Wells Fargo Arena, Des Moines
Although there's some solid fine dining in Des Moines, what if you're craving something a bit simpler before or after the big game? If you’re thinking pizza or Chinese, allow Fong's Pizza to make the decision for you: Both! Only a half-mile from the Wells Fargo Arena, Fong’s offers pizzas in varieties like crab Rangoon, Hunan pork, sweet & sour chicken, mac and cheese, taco, and 20 other options, in addition to sandwiches, salads, and starters like “Chinese cheesesticks” (mozzarella sticks in egg roll wrappers). In addition to the already odd fusion theme, Fong’s also has a kid’s menu, and the restaurant doubles as a tiki bar -- so it's OK to order an umbrella drink.
Wells Fargo Center, Philadelphia
Philly cheesesteak joints are a dime a dozen in the City of Brotherly Love, so why not check out a French restaurant instead? And not just any French restaurant, but Laurel, the Nicholas Elmi eatery that’s often referred to as one of the best places in the whole city. Although technically strictly French-influenced, the ever-changing seven-course tasting menu’s entries of cocoa-cured foie gras, wild Burgundy snails, and duck breast says differently. Past dishes have also included braised pork cheek with squash and Jersey scallop with ginger. A few words to the wise: First, the restaurant is BYO, so come prepared. And second, the 26-seat dining room fills up quickly, so come early. As it’s located only two miles from Philly’s Wells Fargo Center, this shouldn’t be an issue.

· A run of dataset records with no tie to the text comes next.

Simulation summary

PBEsol predicts that Li<sub>8</sub>P<sub>2</sub>BrCl (P2/m) has a unit cell dimension a of 7.289 Å, a cell parameter along the b axis of 4.210 Å and a lattice constant c of 7.574 Å.
PBEsol predicts that TlCu<sub>2</sub>Te<sub>2</sub> (I4/mmm) has a unit cell dimension a of 3.915 Å and a lattice constant c of 15.33 Å. As measured, it has c = 15.21 Å (single crystal, single-crystal X-ray diffraction).
r2SCAN gives Al<sub>5</sub>GaN<sub>3</sub>As<sub>3</sub> (P3m1) a unit cell dimension a of 3.556 Å and a lattice constant c of 17.47 Å.
PBE gives Ag substituting for In (next to 9 Ta) in Ta6In5 (P63/mmc) (1 in 20) a unit cell dimension a of 9.447 Å, a lattice constant c of 5.707 Å, a ⟨d<sub>NN</sub>⟩ (dopant site, 9-fold coordination) of 2.978 Å and a ΔV<sub>atom</sub>/V<sub>atom</sub> of -0.260 %.
r2SCAN gives N replacing O (site 6 of 10) in VTa<sub>3</sub>O<sub>10</sub> (Pm) (with 10% nitrogen) (remark: doubtful) a unit cell dimension a of 3.936 Å and a ΔV<sub>atom</sub>/V<sub>atom</sub> of 1.367 %.
PBE predicts that ZrHf<sub>3</sub>C<sub>4</sub> (R-3m) has a unit cell dimension a of 3.302 Å and a lattice constant c of 32.35 Å.
r2SCAN predicts that Na<sub>6</sub>O<sub>2</sub>BrCl (Fm-3m) has a unit cell dimension a of 8.990 Å.
r2SCAN predicts that Sr replacing K (14-fold site) in glaserite-type Cr<sub>2</sub>NaK<sub>3</sub>O<sub>8</sub> (1 out of 6) has a unit cell dimension a of 5.791 Å, a lattice constant c of 7.413 Å, a mean shortest interatomic distance from the doping site of 2.414 Å and a ΔV<sub>atom</sub>/V<sub>atom</sub> of -2.050 %.
PBE+D3(BJ) gives Ga2SeS (R3m) a unit cell dimension a of 3.696 Å and a lattice constant c of 23.49 Å.
LDA gives In replacing Sn in a sheet of SnSb<sub>2</sub>Te<sub>4</sub> (1 out of 4) a unit cell dimension a of 4.264 Å, a z<sub>max</sub> − z<sub>min</sub> of the atomic positions of 10.94 Å, a ⟨d<sub>NN</sub>⟩ (dopant site, 6-fold coordination) of 3.055 Å and a ΔA<sub>atom</sub>/A<sub>atom</sub> of 0.017 %.
PBE gives Ga replacing Pb in SnPbSTe (R3m) (with 25% gallium) a unit cell dimension a of 4.355 Å, a lattice constant c of 21.30 Å, a ⟨d<sub>NN</sub>⟩ (dopant site, 6-fold coordination) of 2.952 Å and a ΔV<sub>atom</sub>/V<sub>atom</sub> of -2.378 %.
PBE gives Bi replacing Sn in ζ′-SnAu<sub>5</sub> (1 out of 4) a unit cell dimension a of 5.208 Å, a lattice constant c of 14.77 Å, a ⟨d<sub>NN</sub>⟩ (dopant site, 12-fold coordination) of 3.062 Å and a ΔV<sub>atom</sub>/V<sub>atom</sub> of 1.220 %.
PBE+D3(BJ) gives P replacing Se in HfSe<sub>2</sub> (P-3m1) (5.56% P-doped, under -3% (0001) epitaxial strain) a unit cell dimension a of 3.604 Å, a lattice constant c of 6.091 Å, a ⟨d<sub>NN</sub>⟩ (dopant site, 3-fold coordination) of 2.526 Å and a ΔV<sub>atom</sub>/V<sub>atom</sub> of -0.718 %.
PBEsol gives In<sub>3</sub>Sc<sub>4</sub>N<sub>7</sub> (Cm) a unit cell dimension a of 5.595 Å, a cell parameter along the b axis of 3.230 Å and a lattice constant c of 18.34 Å.
PBE predicts that Al replacing Si (next to 2 Pd, 4 Pt and 2 Si) in PdPt<sub>3</sub>GeSi<sub>3</sub> (Pm) (with 16.7% aluminum) has a unit cell dimension a of 5.665 Å, a cell parameter along the b axis of 3.628 Å, a lattice constant c of 6.116 Å, a ⟨d<sub>NN</sub>⟩ (dopant site, 8-fold coordination) of 2.651 Å and a ΔV<sub>atom</sub>/V<sub>atom</sub> of 0.234 %.
PBEsol gives Sn<sub>2</sub>CuAu (P3m1) a unit cell dimension a of 4.229 Å and a lattice constant c of 15.74 Å.
PBEsol gives a (110) film of MnRh (about 8 Å thick) a unit cell dimension a of 2.988 Å, a cell parameter along the b axis of 4.225 Å, a mean distance to the closest neighbouring atom of 2.526 Å and a z<sub>max</sub> − z<sub>min</sub> of the atomic positions of 6.459 Å.
PBE gives Al replacing Be in antifluorite Be<sub>2</sub>B (Fm-3m) (1 out of 32) a unit cell dimension a of 4.601 Å, a ⟨d<sub>NN</sub>⟩ (dopant site, 4-fold coordination) of 2.076 Å and a ΔV<sub>atom</sub>/V<sub>atom</sub> of 2.005 %.
r2SCAN predicts that HgKAs (P6<sub>3</sub>/mmc) has a unit cell dimension a of 4.559 Å, a lattice constant c of 9.954 Å, a density ρ of 5.830 g/cc, a mean distance to the closest neighbouring atom of 2.962 Å and a minimum interatomic distance of 2.632 Å. Experimentally, it has a = 4.506, c = 9.976 Å (diffraction).
PBE+D3(BJ) predicts that InSb<sub>3</sub>Se<sub>3</sub>Te<sub>3</sub> (R3m) has a unit cell dimension a of 4.157 Å and a lattice constant c of 56.95 Å.
PBEsol gives Cd replacing In (site 4 of 4) in AlIn<sub>2</sub>Sb<sub>3</sub> (P3m1) (1 out of 12) a unit cell dimension a of 4.495 Å, a lattice constant c of 22.36 Å, a ⟨d<sub>NN</sub>⟩ (dopant site, 4-fold coordination) of 2.755 Å and a ΔV<sub>atom</sub>/V<sub>atom</sub> of -0.445 %.
LDA gives O replacing N (site 3 of 4) in Zr<sub>2</sub>Hf<sub>5</sub>N<sub>7</sub> (Immm) (with 7.14% oxygen) a unit cell dimension a of 3.167 Å, a cell parameter along the b axis of 4.484 Å, a lattice constant c of 22.23 Å, a ⟨d<sub>NN</sub>⟩ (dopant site, 6-fold coordination) of 2.311 Å and a ΔV<sub>atom</sub>/V<sub>atom</sub> of 0.068 %.
PBEsol predicts that Al<sub>2</sub>ScN<sub>3</sub> (P3m1) has a unit cell dimension a of 3.193 Å and a lattice constant c of 7.953 Å.
PBEsol gives PbSiC<sub>2</sub> (P3m1) a unit cell dimension a of 3.389 Å and a lattice constant c of 16.88 Å.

University of Dayton Arena
When it comes to Dayton, you can basically pick anything with “club” in the name (Dayton Racquet Club, The Oakwood Club, Treasure Island Supper Club, Paragon Supper Club) and not go wrong. We went with The Pine Club because it's less than two miles from the University of Dayton Arena and has been an institution in Dayton since 1947 (the appearance hasn’t changed since). The Pine Club offers at least half-a-dozen types of steak, with many including a larger “double” or “extra heavy” option. There are also ample seafood options, like oysters, scallops, lobster, shrimp, herring, and trout. Looking for a less fancy post-game option? Grab a burger or sandwich, served with the restaurant’s signature onion rings. If you need any further convincing, The Pine Club was once selected as one of the top two steakhouses in the nation by Food Network, was named “One of the World’s 10 Greatest Traditional Dining Establishments” by The New York Times, and was USA Today’s “Favorite Steakhouse in the US,” among other past accolades.